- WORK ORDER
List every web address given in the text about repackaged Firefox/SeaMonkey addons, in order of appearance.

Segment Start: PASSAGE PROVIDED

October 27, 2011 — BarryK
This is interesting. This guy has repackaged many Firefox/SeaMonkey addons, making them much smaller:
http://code.google.com/p/firefox-extension-shrink/source/browse/trunk/?r=6

To give you an idea how much they are shrunk, look at this URL which has the full addons:
http://releases.mozillaonline.com/pub/mozilla.org/addons/
Or here:
http://ftp.acc.umu.se/Public/mozilla.org/addons/

Video_download_helper is here:
http://releases.mozillaonline.com/pub/mozilla.org/addons/3006/

...version 4.9.4 is 666KB, whereas the repackaged .xpi is only 349KB.

Comments

video download helper
Username: rjbrewer
4.9.4 versions will not work with seamonkey 2.3.xx. They also don't provide the option of selecting video quality. I'm using Wary uni with seamonkey 2.0.11-w5.pet; A great combination that uses about 30% less cpu than 5.2 on video files and streams. It's a shame the 5.1.3.4-uni seems to have vanished from the repo.

Re Wary uni-CPU
Username: BarryK
"Considering that Wary is targeting older hardware, and to increase the distinction from the other puppies, I am seriously thinking that the next Wary will have a uniprocessor-kernel (no SMP support). I am also seriously considering either rolling SM back or using some other smaller/lighter browser.

Segment End: PASSAGE PROVIDED
Segment Start: GIVEN INFORMATION

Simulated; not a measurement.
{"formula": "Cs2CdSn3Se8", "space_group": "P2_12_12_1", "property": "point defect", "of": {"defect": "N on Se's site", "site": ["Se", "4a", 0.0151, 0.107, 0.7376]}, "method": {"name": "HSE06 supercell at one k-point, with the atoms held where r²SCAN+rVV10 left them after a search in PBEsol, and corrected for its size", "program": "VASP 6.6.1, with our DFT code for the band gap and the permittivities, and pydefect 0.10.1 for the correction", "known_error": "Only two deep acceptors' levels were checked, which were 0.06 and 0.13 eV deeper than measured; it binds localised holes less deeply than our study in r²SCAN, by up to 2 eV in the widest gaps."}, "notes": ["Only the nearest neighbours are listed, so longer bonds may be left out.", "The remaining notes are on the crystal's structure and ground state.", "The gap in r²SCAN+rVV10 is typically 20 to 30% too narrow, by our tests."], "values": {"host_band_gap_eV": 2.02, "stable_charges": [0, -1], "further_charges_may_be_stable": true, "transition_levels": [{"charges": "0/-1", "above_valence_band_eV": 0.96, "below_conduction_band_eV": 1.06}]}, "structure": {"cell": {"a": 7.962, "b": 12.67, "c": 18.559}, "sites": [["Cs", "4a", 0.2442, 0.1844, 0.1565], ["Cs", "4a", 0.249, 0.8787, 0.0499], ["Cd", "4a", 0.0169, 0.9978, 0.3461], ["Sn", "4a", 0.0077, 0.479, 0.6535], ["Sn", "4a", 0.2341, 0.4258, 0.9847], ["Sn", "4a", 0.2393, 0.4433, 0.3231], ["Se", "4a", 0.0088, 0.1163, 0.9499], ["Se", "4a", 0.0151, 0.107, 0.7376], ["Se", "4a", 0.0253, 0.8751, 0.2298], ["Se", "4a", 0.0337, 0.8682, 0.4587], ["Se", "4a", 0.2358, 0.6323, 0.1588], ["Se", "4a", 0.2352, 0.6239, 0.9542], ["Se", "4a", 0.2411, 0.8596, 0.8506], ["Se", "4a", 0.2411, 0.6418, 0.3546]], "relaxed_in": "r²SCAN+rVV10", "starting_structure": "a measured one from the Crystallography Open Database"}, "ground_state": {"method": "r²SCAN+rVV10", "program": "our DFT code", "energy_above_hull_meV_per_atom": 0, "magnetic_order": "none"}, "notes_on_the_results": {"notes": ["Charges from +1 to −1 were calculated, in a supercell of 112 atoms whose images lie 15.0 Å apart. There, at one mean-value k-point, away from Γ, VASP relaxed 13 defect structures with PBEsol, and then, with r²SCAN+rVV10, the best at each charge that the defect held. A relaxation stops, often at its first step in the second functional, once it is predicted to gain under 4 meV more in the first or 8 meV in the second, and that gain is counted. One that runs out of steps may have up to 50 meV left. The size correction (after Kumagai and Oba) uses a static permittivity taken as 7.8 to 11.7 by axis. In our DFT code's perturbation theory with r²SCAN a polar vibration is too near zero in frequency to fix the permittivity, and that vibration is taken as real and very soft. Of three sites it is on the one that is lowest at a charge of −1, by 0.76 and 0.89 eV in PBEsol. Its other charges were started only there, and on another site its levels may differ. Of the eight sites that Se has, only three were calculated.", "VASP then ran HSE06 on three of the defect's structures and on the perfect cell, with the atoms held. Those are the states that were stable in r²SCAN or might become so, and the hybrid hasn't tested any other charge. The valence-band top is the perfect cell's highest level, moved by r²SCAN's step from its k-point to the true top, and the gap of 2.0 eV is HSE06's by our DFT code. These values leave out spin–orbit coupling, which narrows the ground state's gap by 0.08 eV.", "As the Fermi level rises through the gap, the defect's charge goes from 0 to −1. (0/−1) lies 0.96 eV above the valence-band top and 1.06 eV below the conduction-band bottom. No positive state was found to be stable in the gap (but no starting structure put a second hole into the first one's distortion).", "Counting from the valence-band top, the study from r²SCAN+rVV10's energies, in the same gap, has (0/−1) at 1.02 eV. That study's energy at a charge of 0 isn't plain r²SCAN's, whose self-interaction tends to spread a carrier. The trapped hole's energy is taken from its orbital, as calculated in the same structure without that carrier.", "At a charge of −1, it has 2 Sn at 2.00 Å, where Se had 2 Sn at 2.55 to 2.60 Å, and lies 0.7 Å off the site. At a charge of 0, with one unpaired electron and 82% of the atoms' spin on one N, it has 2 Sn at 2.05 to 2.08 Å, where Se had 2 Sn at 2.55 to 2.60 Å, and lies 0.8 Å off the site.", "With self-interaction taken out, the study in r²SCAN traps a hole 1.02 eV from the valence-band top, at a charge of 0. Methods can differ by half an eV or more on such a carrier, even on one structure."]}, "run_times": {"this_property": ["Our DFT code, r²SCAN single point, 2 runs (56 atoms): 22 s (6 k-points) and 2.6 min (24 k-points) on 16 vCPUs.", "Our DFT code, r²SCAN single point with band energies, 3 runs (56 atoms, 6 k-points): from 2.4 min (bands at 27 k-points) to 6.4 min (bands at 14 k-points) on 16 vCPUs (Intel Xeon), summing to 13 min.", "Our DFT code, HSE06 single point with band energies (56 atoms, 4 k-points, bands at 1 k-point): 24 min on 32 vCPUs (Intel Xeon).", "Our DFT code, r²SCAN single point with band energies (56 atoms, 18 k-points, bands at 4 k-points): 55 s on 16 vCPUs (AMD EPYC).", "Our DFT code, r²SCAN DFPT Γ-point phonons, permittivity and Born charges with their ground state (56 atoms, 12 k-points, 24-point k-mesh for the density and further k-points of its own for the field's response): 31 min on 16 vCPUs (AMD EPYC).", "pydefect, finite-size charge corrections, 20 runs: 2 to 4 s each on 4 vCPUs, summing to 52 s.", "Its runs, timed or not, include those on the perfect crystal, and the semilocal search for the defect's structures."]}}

Segment End: GIVEN INFORMATION

- REPLY
http://code.google.com/p/firefox-extension-shrink/source/browse/trunk/?r=6
http://releases.mozillaonline.com/pub/mozilla.org/addons/
http://ftp.acc.umu.se/Public/mozilla.org/addons/
http://releases.mozillaonline.com/pub/mozilla.org/addons/3006/